Tue Aug 27 18:30:08 UTC 2024

On Mon, 19 Aug 2024 07:19:30 GMT, Jatin Bhateja <jbhateja at openjdk.org> wrote:

>> Hi All,
>> 
>> As per the discussion on panama-dev mailing list[1], patch adds the support following new vector operators.
>> 
>> 
>>      . SUADD   : Saturating unsigned addition.
>>      . SADD    : Saturating signed addition. 
>>      . SUSUB   : Saturating unsigned subtraction.
>>      . SSUB    : Saturating signed subtraction.
>>      . UMAX    : Unsigned max
>>      . UMIN    : Unsigned min.
>>      
>> 
>> New vector operators are applicable to only integral types since their values wraparound in over/underflowing scenarios after setting appropriate status flags. For floating point types, as per IEEE 754 specs there are multiple schemes to handler underflow, one of them is gradual underflow which transitions the value to subnormal range. Similarly, overflow implicitly saturates the floating-point value to an Infinite value.
>> 
>> As the name suggests, these are saturating operations, i.e. the result of the computation is strictly capped by lower and upper bounds of the result type and is not wrapped around in underflowing or overflowing scenarios.
>> 
>> Summary of changes:
>> - Java side implementation of new vector operators.
>> - Add new scalar saturating APIs for each of the above saturating vector operator in corresponding primitive box classes, fallback implementation of vector operators is based over it.
>> - C2 compiler IR and inline expander changes.
>> - Optimized x86 backend implementation for new vector operators and their predicated counterparts.
>> - Extends existing VectorAPI Jtreg test suite to cover new operations.
>> 
>> Kindly review and share your feedback.
>> 
>> Best Regards,
>> PS: Intrinsification and auto-vectorization of new core-lib API will be addressed separately in a follow-up patch.
>> 
>> [1] https://mail.openjdk.org/pipermail/panama-dev/2024-May/020408.html
>
> Jatin Bhateja has updated the pull request incrementally with one additional commit since the last revision:
> 
>   Review comments resolutions.

src/hotspot/cpu/x86/x86.ad line 1773:

> 1771:         return false;
> 1772:       }
> 1773:       if (bt == T_LONG && !VM_Version::supports_avx512vl()) {

we should be able to support bt == T_LONG for 512 bit irrespective of avx512vl.
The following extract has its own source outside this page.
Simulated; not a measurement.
{"material": "amorphous AlDyO₃ on GaN", "family": "amorphous insulators on GaN and silicon carbide", "design": {"channel": "GaN", "host": "Al", "guest": "Dy", "share": 0.5, "nitrogen": 0}, "what": "one periodic stack of amorphous AlDyO₃ and GaN(0001), with two interfaces", "formula": "Al23Dy23Ga120H18N120O78", "method": "Quenched from the melt with the learned potential PET-MAD, and partly relaxed in r²SCAN (our DFT code) with the channel's inner planes held. The barriers use this stack's line-up, HSE06 edges for the channel, and dielectric-dependent PBE0 edges for the vibrating glass. The channel is two mirrored halves, whose backs are capped with hydrogen and face each other across a gap.", "check_against_measurements": {"summary": "Barriers for holes were compared with 18 photoemission values from three groups, mostly of simple oxides on GaN. A change of insulator within one group's values was 0.63 eV off, against 1.03 eV for predicting no change, but among the metal oxides alone it was hardly better than predicting no change. Barriers for electrons failed the same check (1.6 eV off, no better than no change), and oxynitrides, the interface's own dipole and the other properties are unchecked.", "properties": {"barrier for holes": {"bar": "missed, with an error in a change of 0.63 eV, where 0.5 was allowed and predicting no change gives 1.03", "least_change_taken_as_resolved": "0.65 eV"}}, "failed": {"barrier for electrons": "an error in a change of 1.63 eV, against a bar of 0.50 and 1.60 for predicting no change"}}, "known_limit": "Against 12 measured cases on GaN and SiC, ten of this method's conduction edges were within about 0.8 eV, as often high as low. MgO's was about 3 eV too low, and that of an oxide of Al and Ti 1.5 eV too high. So a change in the barrier for electrons between insulators was no better than predicting none. Where our DFT code holds a lanthanide's 4f shell in the core, it uses pslibrary's PAW files with an added f projector. That projector was set by agreement with VASP, so a repeat in VASP isn't wholly independent.", "caveats": ["The learned potential treated Dy as Y. DFT has Dy with its 4f shell in the core, so the edges leave out any 4f levels.", "By our own rule, a cell is partly crystallised if its cations' strongest Bragg peak is over half a perfect crystal's. Glassy ones have 0.15 to 0.4 of it, and some lie between.", "The hybrid's gaps of these glasses can miss those of real films by about 2 eV either way. Silica's is 9.9 eV against a measured 8.9 (Afanas'ev and Stesmans, 2000), and MgO's barriers on GaN are 2.3 eV for holes and 0.1 for electrons, against a measured 1.2 and 2.8 (Supardan and colleagues, 2019)."], "against_photoemission": "This very pair wasn't compared. In the check's Al₂O₃ on GaN, the insulator's conduction edge over the channel's valence edge is 0.13 eV above the median of 3 series of measurements (whose values span 0.8 eV), and the barrier for holes is within 0.1 eV of the median of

src/hotspot/cpu/x86/x86.ad line 1953:

> 1951:        if (UseAVX < 1 || size_in_bits < 128 || (size_in_bits == 512 && !VM_Version::supports_avx512bw())) {
> 1952:          return false;
> 1953:        }

UseAVX < 1 could be written as UseAVX == 0. Could we not do register version for size_in_bit < 128?

src/hotspot/cpu/x86/x86.ad line 1962:

> 1960:         return false; // Implementation limitation
> 1961:       }
> 1962:       break;

Could we not do register version for size_in_bit < 128?

src/hotspot/cpu/x86/x86.ad line 2143:

> 2141:       if (is_subword_type(bt) && !VM_Version::supports_avx512bw()) {
> 2142:         return false; // Implementation limitation
> 2143:       }

UMinV and UMaxV are supported on AVX1, AVX2 platform.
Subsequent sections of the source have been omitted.